### YOUR GOAL
Use the passage on unity, essence and the chain of being to answer these questions.
(a) On what is the individual rabbit said to be contingent?
(b) In Christian terms, through whom alone can one know the "Father"?
(c) As what is the God said to be revealed?

### PASSAGE PROVIDED
On the one hand, a simple contingency argument qua essences leads up to the principle of essence, the order of participation proper to things qua things. On the other hand there is the contingency argument qua unity, of which the argument from essence is simply a limited case. Here we have the more complete image of the dependence of individuals rather than simply essences, because although the individual rabbit is contingent on the form of rabbitness, the whole rabbit, with all its other characteristics like colour, size, etc, as an individual is dependent on the individual intellect in whom rabbitness and these other attributes as forms are united in singularity. Thus the chain of being is only partly a chain of essences and forms and their images. It is more fully a chain of individuals who both display either more or less of unity qua essence and display the ineffability and “indiminishability” of unity prior to essence. Basically, no matter how “unreal” an essence is as instantiated by an individual, the individual is still “One”. One individual human is not less “one” in number than the form itself, even if it is less “unified” in terms of its qualities.
This immutability of unity manifest in singularity can only be viewed through the chain of being, even if the principle of unity is not on the chain of being. Although Unity or Individuality is prior, one cannot “know” Unity in any positive way except through its many singular faces, which are related to each other on a chain of being. Thus the revelation of the individual human as “one” is only through the principle of being prior to its form at the impossible “top” of the chain of being. In Christian terms, you cannot know the “Father” but through the “Son”.
It is this “vertical” revelation of the “beyond vertical” unity that makes the individuality of the Gods in revelation require something different from the contingency argument qua essence. The God is revealed as the “positive individual”. In our realm of shadows, things are only known in contrast and negation. Part of what defines a particular human is its “cutting off” from other humans. This is how “abstraction” works. It is the only way we can conceive of the individualities of ontic multiplicities, as somehow “negations” of each other in some sense, that is, “mutually exclusive”, even if related. The Gods on the other hand, when revealed as Gods, are not defined in this way at all. They are instead the opposite. They are the “source” of everything. They are all things in being their “source”, and as said earlier, if they are so in the sense of the Ultimate Monad/Logos, they must also be so in the sense of the first ineffable principle that the Ultimate Monad instantiates. The Logic of essences dictates that its highest explicit principle be a singular monad, or rather singularity itself. All essences “disappear” in the Monad such that the monad can only be viewed through them. But Gods are not discrete essences. The ineffable Principle prior to essence and singularity is not an essence or essentiality as such. When Gods are revealed, it is not an essence that is revealed. It is an individual. The virtue of knowing the principle of thinking is that it reveals – and yet hides – the principle of unity. One cannot encounter singularity without meeting unity.

### SOURCE INFORMATION
# A fitted model's guesses for real and hypothetical materials (not calculations)

Calculations on an amorphous Zr<sub>0.7</sub>Si<sub>0.3</sub>O<sub>2</sub> gate dielectric on 1L MoS<sub>2</sub> with ML-r2SCAN with hybrid band edges (remark: a learned potential made the glass; this method failed a lab check) yield a ΔE<sub>c</sub> (insulator relative to the semiconductor) of 2.0 eV.

With ML-r2SCAN with hybrid band edges, we obtain for an amorphous SnO<sub>2</sub> gate dielectric on SiGe<sub>3</sub> (remark: a learned potential made the glass; this method failed a lab check) a ΔE<sub>c</sub> (insulator relative to the semiconductor) of -1.1 eV.

Calculations on an amorphous Si<sub>0.5</sub>Ti<sub>0.5</sub>O<sub>1.71</sub>N<sub>0.19</sub> gate dielectric on 4H-SiC with ML-r2SCAN with hybrid band edges (remark: a learned potential made the glass; this method failed a lab check) yield a ΔE<sub>c</sub> (insulator relative to the semiconductor) of 0.5 eV.

Calculations on an amorphous LaN gate dielectric on GaN with ML-r2SCAN with hybrid band edges (remark: a learned potential made the glass; this method failed a lab check) yield a ΔE<sub>c</sub> (insulator relative to the semiconductor) of 0.1 eV.

With ML-r2SCAN with hybrid band edges, we obtain for an amorphous Ga<sub>2</sub>Ba<sub>2</sub>O<sub>5</sub> gate dielectric on 1L WSe<sub>2</sub> (remark: a learned potential made the glass; this method failed a lab check) a ΔE<sub>c</sub> (insulator relative to the semiconductor) of 2.1 eV.

Calculations on amorphous Mg0.6Lu0.4O1.03N0.11 on 4H-SiC with ML-r2SCAN with hybrid band edges (remark: a learned potential made the glass; this method failed a lab check) yield a ΔE<sub>c</sub> (insulator relative to the semiconductor) of -0.2 eV.

With ML-r2SCAN with hybrid band edges, we obtain for amorphous Mg0.8Zr0.2O1.2 on Si (remark: a learned potential made the glass; this method failed a lab check) a ΔE<sub>c</sub> (insulator relative to the semiconductor) of 1.6 eV.

Calculations on an amorphous Si<sub>0.7</sub>Tb<sub>0.3</sub>O<sub>1.85</sub> gate dielectric on InGaAs<sub>2</sub> with ML-r2SCAN with hybrid band edges (remark: a learned potential made the glass; this method failed a lab check; 4f levels left out) yield a ΔE<sub>c</sub> (insulator relative to the semiconductor) of 4.0 eV.

Calculations on amorphous Lu0.7Dy0.3O0.91N0.39 on 4H-SiC with ML-r2SCAN with hybrid band edges (remark: a learned potential made the glass; this method failed a lab check; 4f levels left out) yield a ΔE<sub>c</sub> (insulator relative to the semiconductor) of -0.3 eV.

With ML-r2SCAN with hybrid band edges, we obtain for an amorphous Ta<sub>0.9</sub>Ga<sub>0.1</sub>O<sub>2.4</sub> gate dielectric on Ga<sub>2</sub>AsP (remark: a learned potential made the glass; this method failed a lab check) a ΔE<sub>c</sub> (insulator relative to the semiconductor) of 0.7 eV.

With ML-r2SCAN with hybrid band edges, we obtain for an amorphous Si<sub>0.8</sub>Zr<sub>0.2</sub>O<sub>2</sub> gate dielectric on 4H-SiC (remark: a learned potential made the glass; this method failed a lab check) a ΔE<sub>c</sub> (insulator relative to the semiconductor) of 2.4 eV.

Calculations on an amorphous Sm<sub>0.6</sub>Ta<sub>0.4</sub>O<sub>1.9</sub> gate dielectric on 1L MoS<sub>2</sub> with ML-r2SCAN with hybrid band edges (remark: a learned potential made the glass; this method failed a lab check; 4f levels left out) yield a ΔE<sub>c</sub> (insulator relative to the semiconductor) of 2.7 eV.

With ML-r2SCAN with hybrid band edges, we obtain for amorphous Ti0.9P0.1O1.76N0.2 on GaN (remark: a learned potential made the glass; this method failed a lab check) a ΔE<sub>c</sub> (insulator relative to the semiconductor) of 0.6 eV.

Calculations on an amorphous Sc<sub>0.9</sub>Ga<sub>0.1</sub>O<sub>1.5</sub> gate dielectric on GaN with ML-r2SCAN with hybrid band edges (remark: a learned potential made the glass; this method failed a lab check) yield a ΔE<sub>c</sub> (insulator relative to the semiconductor) of 1.7 eV.

With ML-r2SCAN with hybrid band edges, we obtain for an amorphous Nd<sub>2</sub>Ti<sub>2</sub>O<sub>7</sub> gate dielectric on 4H-SiC (remark: a learned potential made the glass; this method failed a lab check; 4f levels left out) a ΔE<sub>c</sub> (insulator relative to the semiconductor) of -0.1 eV.

With ML-r2SCAN with hybrid band edges, we obtain for amorphous Hf0.6Sc0.4O1.8 on InGaAs2 (remark: a learned potential made the glass; this method failed a lab check) a ΔE<sub>c</sub> (insulator relative to the semiconductor) of 2.9 eV.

### FINISHED EXERCISE
(a) The individual rabbit is said to be contingent on the form of rabbitness.
(b) One can know the "Father" only through the "Son".
(c) The God is said to be revealed as the "positive individual".